Edited on Tue May-10-11 12:15 PM by Ready4Change
Starts off with rising costs of asphalt. And their replacement appears to be a huge, hardened iPad?

Do just a little math. The video says asphalt today costs $1,000 a ton, in a way that's supposed to sound alarming. Today, a $500 2 lb iPad costs the equivalent of $500,000 a ton.

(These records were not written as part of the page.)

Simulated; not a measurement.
{"formula": "Y2Ag2TeSe3", "space_group": "Cm", "property": "band gap under pressure", "method": {"name": "r²SCAN+rVV10, from cells of slightly less and more volume with the shape and atoms relaxed, at 0 K", "program": "dft", "known_error": "In our tests of r²SCAN on nine mostly stiff crystals without moments, the gap's dE/d ln V was on average 1.0 eV from the measured one and its dE/dP 7 meV per GPa, though a soft crystal's error per GPa can be many times that."}, "notes": ["The slopes leave out spin–orbit coupling, which can change them.", "The remaining notes are on the crystal's structure and ground state.", "r²SCAN+rVV10 puts Cu's and Ag's filled d levels too high, so such a compound's gap is typically 0.6 to 1.1 eV too narrow, and can close."], "caution": "Some of these results are doubtful; see the notes after them.", "structure": {"cell": {"a": 9.904, "b": 9.467, "c": 4.334, "beta": 90.99}, "sites": [["Ag", "4b", 0, 0.2491, 0], ["Y", "2a", 0.2572, 0, 0.236], ["Y", "2a", 0.7337, 0, 0.8144], ["Te", "2a", 0.9522, 0, 0.3224], ["Se", "2a", 0.5438, 0, 0.2957], ["Se", "4b", 0.2483, 0.2007, 0.7461]], "relaxed_in": "r²SCAN+rVV10", "starting_structure": "a calculated one from the Open Quantum Materials Database"}, "values": {"gap_slope_with_pressure_meV_per_GPa": -16.4, "gap_slope_with_log_volume_eV": 0.94, "least_direct_gap_slope_with_log_volume_eV": 0.94, "hydrostatic_bulk_modulus_GPa": 57.5}, "ground_state": {"method": "r²SCAN+rVV10", "program": "dft", "energy_above_hull_meV_per_atom": 65, "band_gap_eV": 1.08, "band_gap_with_spin_orbit_eV": 1.05, "magnetic_order": "none"}, "notes_on_the_results": {"notes": ["With 2% less and more volume (steps of 0.02 in ln V), and the shape and atoms relaxed, the pressure changes by +1.19 and −1.11 GPa, which is a bulk modulus of 57.5 GPa. Each 1% of volume changes a by 0.30%, b by 0.31% and c by 0.39%, and the angles too.", "The r²SCAN+rVV10 gap changes by −21 meV when squeezed and by +17 meV when stretched, so dE/d ln V is 0.94 eV and dE/dP is −16.4 meV per GPa.", "The gap stays direct, so the least direct gap has nearly the same slope.", "A slope of under 1 eV in the volume is within the method's error, so even its sign is unsure."]}, "run_times": {"this_property": ["r²SCAN+rVV10 relaxation in a fixed cell, 7 runs (8 atoms, 192 k-points): from 12 s (1 step) to 25 s (5 steps) on 16 vCPUs (AMD EPYC), summing to 2.1 min.", "r²SCAN+rVV10 single point with band energies, 3 runs (8 atoms, 48 k-points, bands at 60 k-points): 26 to 27 s each on 4 vCPUs (AMD EPYC), summing to 80 s.", "Together these used 38 vCPU-minutes."]}}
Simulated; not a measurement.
{"formula": "Ti5WMn6", "space_group": "Cmmm", "property": "magnetic moments under pressure", "method": {"name": "r²SCAN, from cells of slightly less and more volume with the shape and atoms relaxed, at 0 K", "program": "dft", "known_error": "In our tests of r²SCAN on three strongly magnetic metals, the net moment's fall with pressure was within 12% of the measured one in two of them, but three times too small in YFe₂, and in 29 crystals whose d ln m/d ln V was 1 or more, another meta-GGA found no magnetic order in half, and typically differed by a factor of two in the rest."}, "notes": ["r²SCAN can give V, Cr or Mn moments that are too large, or that the real metal lacks, and may then make it far too soft. In one test, on ten metals in which a third or more of the atoms were of those elements and had at least 1 μB, three bulk moduli were 24 to 43% below the measured ones, and the rest within 18%.", "The values leave out spin–orbit coupling.", "The remaining notes are on the crystal's structure and ground state.", "r²SCAN can give a metal moments that are too large, or that the real one lacks, and can choose the wrong order."], "structure": {"cell": {"a": 4.226, "b": 12.652, "c": 5.963}, "sites": [["Ti", "2a", 0, 0, 0], ["Ti", "4i", 0, 0.3332, 0], ["Ti", "4j", 0, 0.3321, 0.5], ["W", "2d", 0, 0, 0.5], ["Mn", "4l", 0, 0.5, 0.2547], ["Mn", "8n", 0, 0.1647, 0.252]], "relaxed_in": "r²SCAN", "starting_structure": "a guess, made by putting other elements into another crystal's structure, and relaxing or resizing it with learned potentials"}, "values": {"log_moment_slope_with_log_volume": 5.37, "hydrostatic_bulk_modulus_GPa": 158}, "ground_state": {"method": "r²SCAN", "program": "dft", "energy_above_hull_meV_per_atom": 14, "magnetic_order": "ferrimagnetic"}, "notes_on_the_results": {"notes": ["With 2% less and more volume (steps of 0.02 in ln V), and the shape and atoms relaxed, in the same magnetic order, the pressure changes by +3.41 and −2.89 GPa, which is a bulk modulus of 158 GPa. Each 1% of volume changes a by 0.32%, b by 0.32% and c by 0.36%.", "The integral of the spin density's size, which is 1.01 μB per atom, changes by −9.71% when squeezed and by +11.76% when stretched, so d ln m/d ln V is 5.37. The net moment changes by −0.127 and +0.164 μB per formula unit."]}, "run_times": {"this_property": ["r²SCAN relaxation in a fixed cell, 6 runs (12 atoms, 540 k-points, spin-polarised): from 26 s (1 step) to 93 s (3 steps) on 16 vCPUs (Intel Xeon), summing to 7.3 min."]}}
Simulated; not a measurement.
{"series": "CH3CH(CH)NC(CH3)NCH(CH3)CH3*, on the clean faces of conductors", "what_changes": "the face", "about": "These values are gathered from the members' own records, and the series may have further members that aren't given here. A pair of members is compared in the methods that have both. The methods disagree on it if two put it in opposite orders, each by more than any stated margin, and it's otherwise too close to tell if one is within that margin. Signs are counted likewise. A percentage is null where the mean size is within the margin. Agreement between methods doesn't show that they're right.", "quantities": [{"quantity": "the energy of 8 CH4(g) + 2 NH3(g) → CH3CH(CH)NC(CH3)NCH(CH3)CH3* + 11.5 H2(g), in eV", "methods_and_checks": ["Plane-wave PAW DFT. rev-vdW-DF2 made the structures and vibrations, from starts that learned potentials proposed, and r²SCAN+rVV10, optB88-vdW and RPBE are single points on those structures. optB88-vdW is close kin to rev-vdW-DF2, so their agreement shows little, and RPBE has no dispersion, so it binds large fragments too weakly. A star marks what is adsorbed. Each fragment is alone in its cell on a clean face, where a film that grows is crowded and rough. Energies are electronic, with no zero-point energy unless they say so. Against 9 binding energies of H, O and small molecules on Ru, Rh and Ir, derived from measurements, the mean absolute error was 0.33 eV (29% of the mean size) in rev-vdW-DF2, 0.49 (43%) in r²SCAN+rVV10, 0.33 (29%) in optB88-vdW and 0.29 (25%) in RPBE. In rev-vdW-DF2, all of them were too strong. RPBE's error is mostly that of NH₃ and two alkanes, which it binds too weakly or not at all. In rev-vdW-DF2, 7 differences between them of over 0.2 eV (0.61 on average) were 25% off, and 100% had the right sign. So rev-vdW-DF2 missed our pass mark (0.2 eV and 25%, with differences under 50% off and 85% right in sign). Trends between faces are barely tested. No measured case had a halogen, a precursor or a large ligand, or was on Mo or a compound."], "members": [{"member": "Co(0001)", "rev-vdW-DF2": 6.21, "r²SCAN+rVV10": 7.05, "optB88-vdW": 6.12, "RPBE": 10.06}, {"member": "CoAl(110)", "note": "It had the program's warning on its electronic state: unconfirmed nonmagnetic state.", "rev-vdW-DF2": 5.7, "r²SCAN+rVV10": 6.4, "optB88-vdW": 5.64, "RPBE": 9.49}], "agreement": {"margin": 0.05, "all methods but RPBE": {"on_each_member's_sign": {"agree": 2, "disagree": 0}, "on_each_pair's_order": {"agree": 1, "disagree": 0}}, "all methods": {"on_each_member's_sign": {"agree": 2, "disagree": 0}, "on_each_pair's_order": {"agree": 1, "disagree": 0}}, "r²SCAN+rVV10 against rev-vdW-DF2": {"on_each_member's_sign": {"agree": 2, "disagree": 0}, "on_each_pair's_order": {"agree": 1, "disagree": 0}, "mean_difference": 0.77, "mean_absolute_difference_as_percent_of_the_mean_size": 12.9, "mean_absolute_difference_in_changes_between_members_as_percent_of_their_mean_size": 27.5}, "optB88-vdW against rev-vdW-DF2": {"on_each_member's_sign": {"agree": 2, "disagree": 0}, "on_each_pair's_order": {"agree": 1, "disagree": 0}, "mean_difference": -0.075, "mean_absolute_difference_as_percent_of_the_mean_size": 1.3, "mean_absolute_difference_in_changes_between_members_as_percent_of_their_mean_size": 5.9}, "RPBE against rev-vdW-DF2": {"on_each_member's_sign": {"agree": 2, "disagree": 0}, "on_each_pair's_order": {"agree": 1, "disagree": 0}, "mean_difference": 3.82, "mean_absolute_difference_as_percent_of_the_mean_size": 64.1, "mean_absolute_difference_in_changes_between_members_as_percent_of_their_mean_size": 11.8}}}]}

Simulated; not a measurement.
{"formula": "Sr3SbBr3", "space_group": "Pm-3m", "property": "spin–orbit splittings at the band edges", "method": {"name": "r²SCAN with spin–orbit coupling", "program": "dft", "known_error": "In our tests on 11 semiconductors with no atom heavier than tellurium, r²SCAN's split-off energies were typically 5% under the measured ones (in Carrier and Wei, arXiv:cond-mat/0403409), while its gaps are usually too narrow, and its spin splittings have had only one test against measurement (Sakano et al., arXiv:1205.3005)."}, "notes": ["The bands, and so the gap, were made self-consistent with spin–orbit coupling, with no atom moved.", "The crystal has an inversion, which with time reversal keeps every level twofold, so no band's spins are split.", "The remaining notes are on the crystal's structure and ground state.", "The gap in r²SCAN+rVV10 is typically 20 to 30% too narrow, by our tests.", "With spin–orbit coupling a gap in r²SCAN+rVV10 is usually too narrow, so it needn't be nearer the real one than the gap without."], "values": {"r²SCAN_gap_without_the_coupling_eV": 1.86, "r²SCAN_gap_with_the_coupling_eV": 1.7, "valence_top_at": "Γ", "conduction_bottom_at": "Γ", "valence_split_off_energy_eV": 0.49, "valence_spin_splitting_meV": 0, "valence_spin_splitting_coefficient_α_eV_Å": 0, "conduction_split_off_energy_eV": 0.005, "conduction_spin_splitting_meV": 0, "conduction_spin_splitting_coefficient_α_eV_Å": 0}, "structure": {"cell": {"a": 6.389}, "sites": [["Sr", "3c", 0, 0.5, 0.5], ["Sb", "1b", 0.5, 0.5, 0.5], ["Br", "3d", 0.5, 0, 0]], "relaxed_in": "r²SCAN+rVV10", "starting_structure": "a calculated one, made by putting other elements into a structure from the Materials Project or the Crystallography Open Database and relaxing it with the learned potential PET-OMat"}, "ground_state": {"method": "r²SCAN+rVV10", "program": "dft", "energy_above_hull_meV_per_atom": 17, "magnetic_order": "none"}, "notes_on_the_results": {"notes": ["Without the coupling, the valence edge at Γ is a threefold level. With it, the edge there is fourfold, counting spins, and a twofold level lies 489 meV lower, which is the split-off energy.", "Without the coupling, the conduction edge at Γ is a threefold level. With it, the edge there is fourfold, counting spins, and a twofold level lies 4.6 meV higher, which is the split-off energy."]}, "run_times": {"this_property": ["r²SCAN single point, 2 runs (7 atoms): 6 s (32 k-points) and 7 s (128 k-points) on 4 vCPUs (Intel Xeon).", "r²SCAN single point with band energies, 2 runs (7 atoms, 32 k-points): 5 s (bands at 19 k-points) and 5 s (bands at 2 k-points) on 4 vCPUs.", "r²SCAN+SOC single point with band energies (7 atoms, 32 k-points, with a search for the band edges over many further k-points): 8 s on 16 vCPUs (Intel Xeon).", "Together these used 3.7 vCPU-minutes."]}}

Ok, not ALL of it needs iPad smarts. But it does all need to be on a level with, say solar PV panels. Right there you've got costs more than a magnitude higher than asphalt. For a comparison of mere PV smarts, a 200 watt panel weighs, lets say, 30 lbs and costs, lets say $600. That's only $20 a pound, which is $40,000 a ton. 40 times the cost of asphalt, and you still can't drive a truck over them. Addressing that problem will raise costs. Providing a texture so the truck won't slide like it's on ice in the rain? More costs. Keeping that texture from nullifying solar collection? More costs. Keeping that special texture from being ruined by sand/salt spreads in winter? Costs. Power storage so those LED's can shine at night? Costs. Finding a way to keep literally millions of electrical connections working while constantly immersed in ground water? Costs. Techniques for patching/repairing failures, rather than just rip out and replace? Costs. Security measures, so local kids don't hack into it and replace your 'Slow down' messages with porn? Costs. Road crew training because these can't just be poured out of the back of a truck. They have to be installed. Costs.

I could go on and on.

The world is chock full of cool ideas, and I hate dashing water on any of them. But what we need are cool ideas that are also practical and affordable. I don't see a single thing in that video that attempts to make this affordable. And I'm not convinced they are approaching practicality in any significant way.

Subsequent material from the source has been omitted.